After being on the bottom for most of my working life and then inventing a billion dollar plus engineering solution (the first Mac-based Render Farm) that would have helped our company revolutionize how talent gets discovered in this country, I got outright fired... for no reason than that I had stock. Worse, I had delivered this solution 92% under budget. That's right...not 92% of budget...UNDER budget... around $400k out of a $5M budget. Steve Jobs would have talked about my work, but I got dumped so that a VC could take all the stock for themselves.
So when my next (and last) gig was as a Manager of Information Systems for Oxygen (the cable channel when they actually did original programming based around empowering women and children), I focused on getting being a manager right.
I even put my job on the line when one of my crew, doing the job they were trained to do, had a computer crash and lose a ton of financial information. The bookkeeper given the job of Head of Accounting had refused to use her private shared drive on the server after repeated written notifications. I told my guys to go back to the office after she yelled in their faces that she wanted them fired. I refused and said they'd have to fire me before that happened. Lucky for me, my boss was in NY and no one on the site had squat to say about my job.
I shut down the help desk and took my guys out to lunch every Friday on my dime. I expected them to work hard, but for my network engineer, network support tech and two IT guys, there were several instances where they got to see first hand that I had their backs. Moreover, I let them know I trusted them when we were implementing new things. I knew that at their level, jobs in tech could be transient, so it was important to always be building their resumes and I kept them focused on building their careers.
I knew I had done it right when my NY boss told me he never expected me to succeed because the job was so bad. He only hired me because he didn't trust the Manager from the SF office. I met every deliverable.
As for firing a guy, yeah, had to do that once and he earned every bit of it.

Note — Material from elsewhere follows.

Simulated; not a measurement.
{"formula": "Fe4Pt5Ga", "space_group": "P4/mmm", "property": "electric field gradients and quadrupole couplings", "method": {"name": "r²SCAN", "program": "our DFT code", "known_error": "In our tests on 74 crystals, none a known magnet or with a U, 83 quadrupole couplings lay typically 10% from the measured ones, but small ones can be far off, and in four salts with nearly degenerate d orbitals Fe's Mössbauer splittings were mostly 1.6 to 3 times too large."}, "notes": ["The gradients are for atoms at rest. Vzz is the tensor's principal value of largest size. A coupling is the size of eQVzz/h, for the isotope's tabulated quadrupole moment Q (Stone, IAEA, INDC(NDS)-0833, 2021). A site's number counts its element's sites in the structure's order. The gradients are calculated with harder PAW data than usual, which can change the gradients at elements other than Pt by about a tenth.", "Spin–orbit coupling is left out, which can move the gradients at and beside Pt. In our tests it moved some heavy elements' by next to nothing, and Bi's in Bi₂Se₃ by over half.", "The gradients are those of the magnetic state, whose order, uneven filling of the orbitals or slight distortion can give a site a gradient or an asymmetry that the structure's symmetry forbids. Where it makes a site's atoms differ, the largest is given. An NQR line leaves out the hyperfine field of that order, which would split it.", "The remaining notes are on the crystal's structure and ground state.", "r²SCAN puts the magnetic metals Cr, Fe and Co too low in energy beside many of their compounds, so one that has been made can seem unstable, most of all where that element is among its competing phases.", "r²SCAN can give a metal moments that are too large, or that the real one lacks, and can choose the wrong order."], "caution": "Some of these results are doubtful; see the notes after them.", "values": {"sites": {"Fe1": {"Vzz_1e21_V_per_m2": 2.47, "asymmetry": 0.0}, "Fe2": {"Vzz_1e21_V_per_m2": 3.85, "asymmetry": 0.0}, "Ga": {"Vzz_1e21_V_per_m2": -4.3, "asymmetry": 0.0, "isotope": "69Ga", "quadrupole_coupling_size_MHz": 17.8, "highest_NQR_line_MHz": 8.88}}}, "structure": {"cell": {"a": 2.758, "c": 18.483}, "sites": [["Fe", "2g", 0, 0, 0.0998], ["Fe", "2g", 0, 0, 0.2989], ["Pt", "1c", 0.5, 0.5, 0], ["Pt", "2h", 0.5, 0.5, 0.1996], ["Pt", "2h", 0.5, 0.5, 0.4016], ["Ga", "1b", 0, 0, 0.5]], "relaxed_in": "r²SCAN", "starting_structure": "a calculated one from the Alexandria database"}, "ground_state": {"method": "r²SCAN", "program": "our DFT code", "energy_above_hull_meV_per_atom": 30, "magnetic_order": "antiferromagnetic"}, "notes_on_the_results": {"notes": ["By Löwdin's projections, Pt1's d orbitals hold 9.07 electrons, and dxy + dx²−y² − (dxz + dyz)/2 − dz² is −0.06, with z along the axis of Vzz; Pt2's d orbitals hold 9.06 electrons, and dxy + dx²−y² − (dxz + dyz)/2 − dz² is −0.05, with z along the axis of Vzz; Pt3's d orbitals hold 9.04 electrons, and dxy + dx²−y² − (dxz + dyz)/2 − dz² is −0.06, with z along the axis of Vzz. These counts move charge from anions to cations, so they compare only between sites with like neighbours, and to about 0.03 electron. A positive imbalance makes Vzz more positive, but uneven p orbitals, which aren't counted, often outweigh it.", "The gradient at Pt1, Pt2 and Pt3 is what is left of large parts that cancel. In our repeats of gradients over 0.3 × 10²¹ V/m² that passed our other checks, our DFT code's and VASP's sizes differed by over a quarter at 3 of 36 sites of Pd and 12 of 55 of Pt.", "At Fe1, Fe2 and Ga, a coarser mesh of k-points may change the gradient by up to a quarter, or by 0.04 × 10²¹ V/m² where it is small."]}, "run_times": {"this_property": ["Our DFT code, r²SCAN single point with electric field gradients, 2 runs (20 atoms, spin-polarised, 800 eV cutoff): 79 s (324 k-points) and 2.8 min (676 k-points) on 16 vCPUs (AMD EPYC).", "Our DFT code, r²SCAN single point (20 atoms, 338 k-points, spin-polarised): 50 s on 16 vCPUs (AMD EPYC).", "Together these used 78 vCPU-minutes."]}}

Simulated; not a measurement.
{"formula": "Cs2Hg3Sn2S8", "space_group": "P-1", "property": "large polarons", "method": {"name": "r²SCAN+rVV10, by Fröhlich's model and Feynman's solution of it, from the band masses, the Born charges and the vibrations at Γ, with the response to a field in r²SCAN", "program": "dft", "known_error": "In our tests on six simple semiconductors and halides, the electrons' coupling lay within 20% of the value that follows from measurements in five (listed by Devreese, arXiv:cond-mat/0004497) and was half of it in CuCl (whose measured phonon we took from memory), and holes, edges of d or f bands and compounds of Pb, Bi or Po weren't tested."}, "notes": ["Spin–orbit coupling is left out. Where an edge is made of the levels of Hg or Sn, other than s levels, it can change that carrier's mass severalfold, and the other values change with the mass.", "Masses are in electron masses, at the polar phonons' energy from each band edge, and α is the Fröhlich coupling. The model leaves out short-range forces, which can trap a carrier whatever its α.", "Here k is in the reciprocal vectors of the cell that is given.", "The remaining notes are on the crystal's structure and ground state.", "The gap in r²SCAN+rVV10 is typically 20 to 30% too narrow, by our tests."], "caution": "Some of these results are doubtful; see the notes after them.", "values": {"electron_frohlich_coupling": null, "electron_polaron_binding_meV": null, "electron_polaron_mass_m_e": null, "hole_frohlich_coupling": null, "hole_polaron_binding_meV": null, "hole_polaron_mass_m_e": null, "mean_longitudinal_polar_phonon_meV": null}, "structure": {"cell": {"a": 6.818, "b": 7.895, "c": 9.124, "alpha": 107.66, "beta": 92.71, "gamma": 109.44}, "sites": [["Cs", "2i", 0.3877, 0.5423, 0.7524], ["Hg", "1a", 0, 0, 0], ["Hg", "2i", 0.1652, 0.9135, 0.622], ["Sn", "2i", 0.2432, 0.8328, 0.2379], ["S", "2i", -0.0068, 0.6987, -0.0036], ["S", "2i", 0.1662, 0.6364, 0.3982], ["S", "2i", 0.2272, 0.1362, 0.3842], ["S", "2i", 0.4245, 0.1385, 0.8507]], "relaxed_in": "r²SCAN+rVV10", "starting_structure": "a calculated one from the Materials Project"}, "ground_state": {"method": "r²SCAN+rVV10", "program": "dft", "energy_above_hull_meV_per_atom": 0, "magnetic_order": "none"}, "notes_on_the_results": {"notes": ["A polar vibration is so soft that the coupling depends on small errors in the forces. The lowest polar one lies at 31 cm⁻¹, and its kinetic energy is 82% Hg and 12% S. Adding (2.5 meV)² to the square of each vibration's energy changes the coupling by more than our limit of 8%.", "ε∞ is 5.08 and ε₀ is 11.0, and 1/ε∞ − 1/ε₀, as a mean over directions, is 0.104. The longitudinal polar modes that screen most lie between 7 and 45 meV. One mean stands for them only roughly. Of all this, only ε∞ counts as a value.", "Electrons, at Γ: the conductivity mass is 0.31, and α uses ⟨√m⟩² = 0.33. Summed over the polar modes, α is 1.75, and with a mean phonon of 18 meV the length √(ħ/2mω) is 25.5 Å. The polaron is bound by 32.3 meV, and its mass is 0.44. None of these numbers for the electrons counts as a value, since they rest on that soft vibration.", "Holes, at the zone-boundary point k = (0, 0, 0.5): the conductivity mass is 1.3, and α uses ⟨√m⟩² = 1.6. Summed over the polar modes, α is 3.99, and with a mean phonon of 18 meV the length √(ħ/2mω) is 11.5 Å. The polaron is bound by 74.2 meV, and its mass is 5.4. With the band's anisotropy, the coupling is taken to add to the polaron's mass as α = 5.11 would in a round band. By direction and band, the masses run from about 0.62 to 6.5 or more, so one mass stands for them only roughly. None of these numbers for the holes counts as a value, since they rest on that soft vibration."]}, "run_times": {"this_property": ["r²SCAN+rVV10 finite-difference Γ-point phonons with their ground state (15 atoms, 48 k-points): 2.7 min on 16 vCPUs (AMD EPYC).", "r²SCAN DFPT permittivity and Born charges with their ground state (15 atoms, 48 k-points, further k-points of its own for the field's response): 1.8 min on 16 vCPUs (Intel Xeon).", "r²SCAN+rVV10 single point with band energies, 2 runs (15 atoms, 24 k-points, bands at 189 k-points): 25 to 28 s each on 16 vCPUs (Intel Xeon).", "Together these used 86 vCPU-minutes."]}}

The guy was going to employees and talking bad about me to them. I had earned enough trust on the site that they told me what he had said. I called him in and formally counseled him, letting him know that I was perfectly willing to listen to any concerns or criticisms, but behind closed doors. We didn't air any dirty laundry in front of the employees who were for all intents and purposes, our customers.
But he continued talking trash, not mere criticisms, but outright denigration, calling me incompetent among other things and saying that he could do my job much better than me.
As if that weren't stupid enough, he was still on a temp contract. After I fired him, I had to tell his contractor WHY he was fired, so he was dumped immediately from the agency as well. I NEVER wanted to have to fire anyone, but...if there was ONE guy asking to be fired...it was him.